:: EXERCISE AIM ::
According to the thread on sub-optimal bitfield code, how many cycles does bfextu take on the 68060?

Sub optimal code (more bitfield fun)

nonarkitten commented 5 years ago

There are TWO issues here.

The first which 2.95 get's wrong and 6.5 get's correct is the weird, completely unnecessary move to aX before the second move since the bfextu guarantees that the high-word is all cleared. Such as this:

L12:
        movew d3,a0
        movew a2@(2,a0:l:4),d3

However, in all OTHER regards, 2.95 is still making substantially better code here.

nonarkitten commented 5 years ago

Also this (lines 16-18):

        movel d1,d0
        moveq #28,d6
        lsrl d6,d0

Is probably a tad slower than this:

        bfextu d1{#0:#4},d0

It's also clearly breaking order, since the code was p0, p1, p2 and p3. The compiler ERRONEOUSLY decided to do p1, p2, p3 and then p0 immediately before the EA calculation which will cause a stall. The bfextu SHOULD go before line 13.

nonarkitten commented 5 years ago

Hmmm, same with this:

L10:
        movew d1,d4
        andw #15,d4

Versus

        bfextu d1{#28,#4},d4

bebbo commented 5 years ago

move.w as andi taking 1 cycle on 68060 bfextu takes 6 cycles

bebbo commented 5 years ago

moveq takes 1 cycle lsr takes 1 cycle

=> all varianst with 2 or 3 insns are faster than bfextu

but with -Os the shorter one should be preferred...

bebbo commented 5 years ago

plus you should not use short ints.

try

    uint32_t pixel1,pixel2,pixel3,pixel4;

and be surprised.

nonarkitten commented 5 years ago

lol, can't eliminate the condition.

nonarkitten commented 5 years ago

compiling for -Os

nonarkitten commented 5 years ago

And sorry, used to 68080 timings. Bit-fields on the Apollo are single cycle.

nonarkitten commented 5 years ago

So changing the -m to 68080 (consider my mind blown), it switches back to bfextu BUT still has the and...?

:: GIVEN INFORMATION ::
Computed values

wurtzite-type GaN with zinc substituted on 4.17% and titanium on 4.17% of the cation sites (stress-free, one quasi-random Ga44Zn2Ti2N48 cell) was studied in r2SCAN (remark: the same calculation in HSE06 missed its lab check), where its calculated bandgap (counting any defect levels) equals 2.30 eV.
Within HSE06, self-trapped holes (a peroxide at charge +2) in amorphous In-Ga-Zn oxide (In:Ga:Zn = 2:1:1) (on atoms within a few Å of an O site at the top of the valence band, originally bonded to Ga at 1.94 Å, Zn at 1.95 Å, In at 2.06 Å, Fermi level at the conduction band minimum, against the perfect film) (remark: a learned potential made the glass; not checked against measurements, and a related check on crystals missed; one site in one model) is found to have an E^f (q = +2) of 2.75 eV.
Within HSE06 ΔSCF on r2SCAN+rVV10 geometries, a Cl atom (in Cl3Hf; bonded to Hf; accepting an H bond from O; one of 3 alike) of the adsorbed product of the step O-H* + HfCl4 → O-HfCl3* + HCl on α-cristobalite SiO2(101) with 4.9 single silanols per nm² (coverage 0.61 per nm²) (remark: not checked against measurements; the product may have lower forms) is found to have a Cl 2p3/2 core-level shift with respect to Hf-bound Cl in gaseous HfCl4 of -1.28 eV.
An O atom (bonded to 1 Ga and 2 Zn; 3.14 Å from the defect) at an O vacancy holding one H (charge +1; as H on metal; the missing O was bonded to 2 Ga and 1 Zn; nearest metals Ga at 1.8 Å, Ga at 2.1 Å, Ga at 3.2 Å, Zn at 3.4 Å and Zn at 3.4 Å) in a-In–Ga–Zn–O with cation ratio In:Ga:Zn = 1:1:2 was studied in HSE06 on r2SCAN geometries (remark: such values missed their lab check; a learned potential made the glass; includes a lasting rearrangement of the glass), where its C_Q(¹⁷O) equals 6.09 MHz.
Within r2SCAN+rVV10, a surface Hf atom (bonded to 6 O, and to N of the adsorbate; 1.7 Å below the adsorbate-free surface's top heavy atom; one of 2 alike) beside the adsorbed product of the step O-H* + Hf(NEt2)4 → O-Hf(NEt2)3* + HNEt2 on hydroxylated m-HfO2(-111) slab with 2.3 singly coordinated and 2.3 bridge-bonded OH groups per nm² of surface (coverage 0.76 per nm²) (remark: the product may have lower forms) is found to have a shortest Hf–O bond of 2.10 Å, a longest Hf–O bond length of 2.29 Å and a substrate–adsorbate bond distance d(Hf–N) of 2.41 Å.
Interstitial N paired with Zn substituting for Cu in copper in Fm-3m, no. 225 (108-site supercell, 1.99 Å apart, sharing 4 host neighbours, N beside 5 Cu) was studied in PBEsol on rescaled r2SCAN geometries (remark: not checked against measurements), where its E_bind (> 0 attractive, < 0 repulsive) equals -0.113 eV.
the reaction SiCl3CH3* → SiCl2CH3* + Cl* on Si-terminated ZrSi2(021) (axes c < a < b) was studied in harmonic transition-state theory on rev-vdW-DF2 (remark: this method missed its lab check on barriers; DFT didn't follow the whole path), where its log10 of the forward rate constant in s⁻¹ at 200 °C equals 8.7, its log10 of the forward rate constant in s⁻¹ at 300 °C equals 9.3, its log10 of the forward rate constant in s⁻¹ at 400 °C equals 9.7, its log10(k_rev/s⁻¹) at 300 °C, per site at unit coverages equals -3.7 and its log10 of the reaction probability per gas-surface collision at 300 °C equals -3.6.
Within HSE06, a pair made of substitutional tellurium and substitutional gold in elemental silicon (net spin 1 μB at charge 0 and 0 μB at charge -1) is found to have a mass-weighted lattice relaxation ΔQ between the 0 and -1 charge states of 2.36 amu^½ Å and a peak atomic displacement for the 0/-1 charge-state pair of 0.11 Å.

{"formula": "one adsorbed Rh atom at a B-type step (triangular microfacet) of Rh(111) with an alternating Rh–In step edge", "xc": "GGA-PBEsol", "remark": "the same calculation in r2SCAN+rVV10 missed its lab check on barriers; the adatom is metastable, as it's lower once it enters or rearranges the surface; the added element's arrangement is assumed", "hopping activation energy on the upper side of the step, on the terrace [eV]": 0.202, "hopping activation energy along the base of the step [eV]": 0.722, "step-descent barrier by hopping, from the upper step edge [eV]": 1.052, "step-edge (Ehrlich–Schwoebel) barrier for interlayer hopping, descent saddle minus terrace saddle [eV]": 0.861, "interlayer diffusion barrier by the exchange (push-out) mechanism, from the upper step edge [eV]": 0.240, "E_ES (exchange), descent saddle relative to terrace saddle [eV]": 0.050}
{"formula": "Cu self-adatom at a close-packed step on Cu(100), Sn impurities filling alternate edge positions", "xc": "RPBE", "remark": "the same calculation in r2SCAN+rVV10 missed its lab check on barriers; the adatom is metastable, as it's lower once it enters or rearranges the surface; the added element's arrangement is assumed", "hopping activation energy on the upper side of the step, on the terrace [eV]": 0.510, "hopping activation energy along the base of the step [eV]": 0.334, "step-descent barrier by hopping, from the upper step edge [eV]": 0.629, "step-edge (Ehrlich–Schwoebel) barrier for interlayer hopping, descent saddle minus terrace saddle [eV]": 0.198, "interlayer diffusion barrier by the exchange (push-out) mechanism, from the upper step edge [eV]": 0.255, "E_ES (exchange), descent saddle relative to terrace saddle [eV]": -0.176}
{"formula": "one adsorbed Ir atom at a B-type step (triangular microfacet) of Ir(111) with an alternating Ir–Ni step edge", "xc": "r²SCAN+rVV10", "remark": "this method missed its lab check on barriers; the adatom is metastable, as it's lower once it enters or rearranges the surface; the slab's magnetism may be an artefact; the added element's arrangement is assumed", "hopping activation energy on the upper side of the step, on the terrace [eV]": 0.349, "hopping activation energy along the base of the step [eV]": 0.871, "step-descent barrier by hopping, from the upper step edge [eV]": 0.871, "step-edge (Ehrlich–Schwoebel) barrier for interlayer hopping, descent saddle minus terrace saddle [eV]": 0.277, "interlayer diffusion barrier by the exchange (push-out) mechanism, from the upper step edge [eV]": 0.350, "E_ES (exchange), descent saddle relative to terrace saddle [eV]": -0.244}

:: ANSWER SECTION ::
6 cycles